# [QUOTED PASSAGE]
Submitted December 18, 2012

Before Judges Yannotti and Harris.

Plaintiff Educap, Inc. appeals from an order entered by the Law Division on April 13, 2012, which denied its motion pursuant to N.J.S.A. 2A:17-64 to require defendant Shadwin Williams (Shadwin) to pay certain monies out of his income to satisfy a judgment. We reverse.

This appeal arises from the following facts. Plaintiff made a student loan to Jaycee Williams (Jaycee), which was co-signed by her parents, Shadwin and Annie Williams. When Jaycee defaulted on the loan, plaintiff brought suit and a final judgment was entered on March 30, 2010, against defendants in the amount of $28,774.16.

In January 2012, plaintiff filed a motion pursuant to N.J.S.A. 2A:17-50(a) for a wage execution against Jaycee. Jaycee opposed the application in part. In a letter to the court dated January 20, 2012, Jaycee stated that she had been unable to pay the amount of $320 per month that plaintiff had insisted upon. She asserted that she could only afford to pay $50 per week from her weekly salary. After Jaycee provided the court with additional information concerning her income and expenditures, the court entered an order dated March 7, 2012, allowing an execution upon Jaycee's wages in the amount of $50 per week.

# [EXERCISE PROMPT]
Using the court opinion on the Educap student loan judgment, answer these questions:
1. On what date did the Law Division enter the order that plaintiff appeals from?
2. Who co-signed the student loan made to Jaycee Williams?
3. What weekly amount did the order dated March 7, 2012, allow to be executed upon Jaycee's wages?

# [RECORDS PROVIDED]
Computed values

Cl8I3Sb in P-1, ε_[100] = +1%, uniaxial / HSE06@PBE / theoretical Eg (direct) 1.890 eV
CSi5Sn2 in Cmm2, under 2 GPa / PBEsol / V/N 20 Å³ per atom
{"formula": "TiCoSi", "sg": "Pnma", "case": "uniaxial strain ε = +1% along [100]", "xc": "r2SCAN meta-GGA", "density of states within about 0.4 eV of the Fermi level [states/eV per atom]": 0.704, "energy relative to the unstrained cell [meV/atom]": 0.813, "uniaxial stress, positive in tension [GPa]": 2.492}
{"formula": "Ru2PdNiSiGe3", "sg": "Cm", "xc": "N12", "density of states within about 0.4 eV of the Fermi level [states/eV per atom]": 0.390}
Calculated properties

GaAlAsBi (R3m), using the GaAlAsSb cell parameters by DFT-LDA => calculated band gap 0.0 eV
ordered Cd0.5Zn0.5S (R3m), +4.5% shear deformation between [0001] and [11-20] by DFT (PBEsol) => calculated band gap 1.2 eV
CuAg2O (C2/m) by DFT (PBEsol) => calculated band gap 0.0 eV
CdHgZnSe3 (Pmm2), using the CdHgZnS3 cell parameters by hybrid DFT (HSE06) => calculated band gap 1.4 eV
AgZn2I5 (P1), pressurized to 4.5 GPa by DFT (r2SCAN) => calculated band gap 2.6 eV
SrHe2TiF6 (Fm-3m) by r2SCAN0 => calculated band gap 8.3 eV
BaSrSeSO8 (P3m1), +1% biaxial strain in the (10-10) plane, other dimensions held by r2SCAN+SOC => calculated band gap 4.9 eV
Cs2Pd2PtSe4 (Fmmm), (010) in-plane biaxial strain of -0.75% by PBE0 => calculated band gap 2.5 eV
BaAsO3 (Fm-3m) by HSE12s => calculated band gap 1.4 eV
Bi2O2Se (I4/mmm) by DFT (PBEsol) => calculated band gap 0.4 eV
Ba2Zn4BiP3 (C222) by hybrid DFT (HSE06) => calculated band gap 0.0 eV
MoN2 (P63/mmc), pressurized to 10 GPa by hybrid DFT (HSE06) => calculated band gap 1.7 eV
Sr5MgN2Sb2 (I4/mmm) by hybrid DFT (HSE06) => calculated band gap 0.6 eV
MgCdSTe (Pmm2), (001) in-plane biaxial strain of -4.5% by DFT (PBEsol) => calculated band gap 0.7 eV
CsCu3S2 (C2/m), using the TlCu3S2 cell parameters by DFT-LDA => calculated band gap 0.7 eV
BiAsO4 (Pbcn) by GW (G0W0@r2SCAN) => calculated band gap 4.5 eV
formula, symmetry, theory, result
TlIO4 (thallium periodate), No. 88, r2SCAN, "u_rms,∥c(Tl, 298 K) 0.158 Å; rms thermal displacement of Tl atoms normal to the c axis at 298 K 0.171 Å; u_rms,∥c(I, 298 K) 0.140 Å; rms thermal displacement of I atoms normal to the c axis at 298 K 0.140 Å; u_rms,∥c(O, 298 K) 0.173 Å; rms thermal displacement of O atoms normal to the c axis at 298 K 0.177 Å"
AgCuIn2Te4, I-4, r2SCAN+rVV10, "u_rms,∥c(Ag, 298 K) 0.161 Å; rms thermal displacement of Ag atoms normal to the c axis at 298 K 0.167 Å; u_rms,∥c(Cu, 298 K) 0.144 Å; rms thermal displacement of Cu atoms normal to the c axis at 298 K 0.148 Å; u_rms,∥c(In, 298 K) 0.127 Å; rms thermal displacement of In atoms normal to the c axis at 298 K 0.130 Å"
CaCoFeF6, No. 102, r2SCAN+U, "u_rms,∥c(Ca, 298 K) 0.087 Å; rms thermal displacement of Ca atoms normal to the c axis at 298 K 0.104 Å; u_rms,∥c(Co, 298 K) 0.079 Å; rms thermal displacement of Co atoms normal to the c axis at 298 K 0.091 Å; u_rms,∥c(Fe, 298 K) 0.081 Å; rms thermal displacement of Fe atoms normal to the c axis at 298 K 0.093 Å"
Ti2Nb2C3, No. 12, r2SCAN, "r.m.s. amplitude of vibration of carbon parallel to the a axis at 298 K 0.061 Å; rms displacement of C along the b axis at 298 K 0.058 Å; u_rms,∥c(C, 298 K) 0.060 Å"
HgBeTe2, No. 26, r2SCAN+rVV10, "r.m.s. amplitude of vibration of mercury parallel to the a axis at 298 K 0.158 Å; rms displacement of Hg along the b axis at 298 K 0.150 Å; u_rms,∥c(Hg, 298 K) 0.142 Å; r.m.s. amplitude of vibration of beryllium parallel to the a axis at 298 K 0.127 Å; rms displacement of Be along the b axis at 298 K 0.124 Å; u_rms,∥c(Be, 298 K) 0.118 Å"
Y3Mg2VS8, No. 166, r2SCAN, "u_rms,∥c(S, 298 K) 0.093 Å; rms thermal displacement of S atoms normal to the c axis at 298 K 0.100 Å"
LaMg2Pd, No. 63, r2SCAN, "r.m.s. amplitude of vibration of palladium parallel to the a axis at 298 K 0.104 Å; rms displacement of Pd along the b axis at 298 K 0.114 Å; u_rms,∥c(Pd, 298 K) 0.104 Å"
AlVMoO6, No. 102, r2SCAN+U, "u_rms,∥c(Al, 298 K) 0.059 Å; rms thermal displacement of Al atoms normal to the c axis at 298 K 0.062 Å; u_rms,∥c(V, 298 K) 0.071 Å; rms thermal displacement of V atoms normal to the c axis at 298 K 0.069 Å; u_rms,∥c(Mo, 298 K) 0.065 Å; rms thermal displacement of Mo atoms normal to the c axis at 298 K 0.060 Å"
post-perovskite MgGeO3, Cmcm, r2SCAN, "r.m.s. amplitude of vibration of magnesium parallel to the a axis at 298 K 0.074 Å; rms displacement of Mg along the b axis at 298 K 0.074 Å; u_rms,∥c(Mg, 298 K) 0.157 Å; r.m.s. amplitude of vibration of germanium parallel to the a axis at 298 K 0.054 Å; rms displacement of Ge along the b axis at 298 K 0.059 Å; u_rms,∥c(Ge, 298 K) 0.056 Å"
Ba2ErCu3O6, P4/mmm, r2SCAN, "u_rms,∥c(O, 298 K) 0.108 Å; rms thermal displacement of O atoms normal to the c axis at 298 K 0.088 Å"
CsAuS, No. 63, r2SCAN+rVV10, "r.m.s. amplitude of vibration of cesium parallel to the a axis at 298 K 0.190 Å; rms displacement of Cs along the b axis at 298 K 0.158 Å; u_rms,∥c(Cs, 298 K) 0.174 Å; r.m.s. amplitude of vibration of gold parallel to the a axis at 298 K 0.170 Å; rms displacement of Au along the b axis at 298 K 0.151 Å; u_rms,∥c(Au, 298 K) 0.157 Å"
Cu3ZnCr8Se16, R3m, r2SCAN, "u_rms,∥c(Cu, 298 K) 0.099 Å; rms thermal displacement of Cu atoms normal to the c axis at 298 K 0.099 Å; u_rms,∥c(Zn, 298 K) 0.099 Å; rms thermal displacement of Zn atoms normal to the c axis at 298 K 0.098 Å; u_rms,∥c(Cr, 298 K) 0.086 Å; rms thermal displacement of Cr atoms normal to the c axis at 298 K 0.086 Å"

# [RESULT OF THIS TASK]
1. April 13, 2012.
2. Her parents, Shadwin and Annie Williams.
3. $50 per week.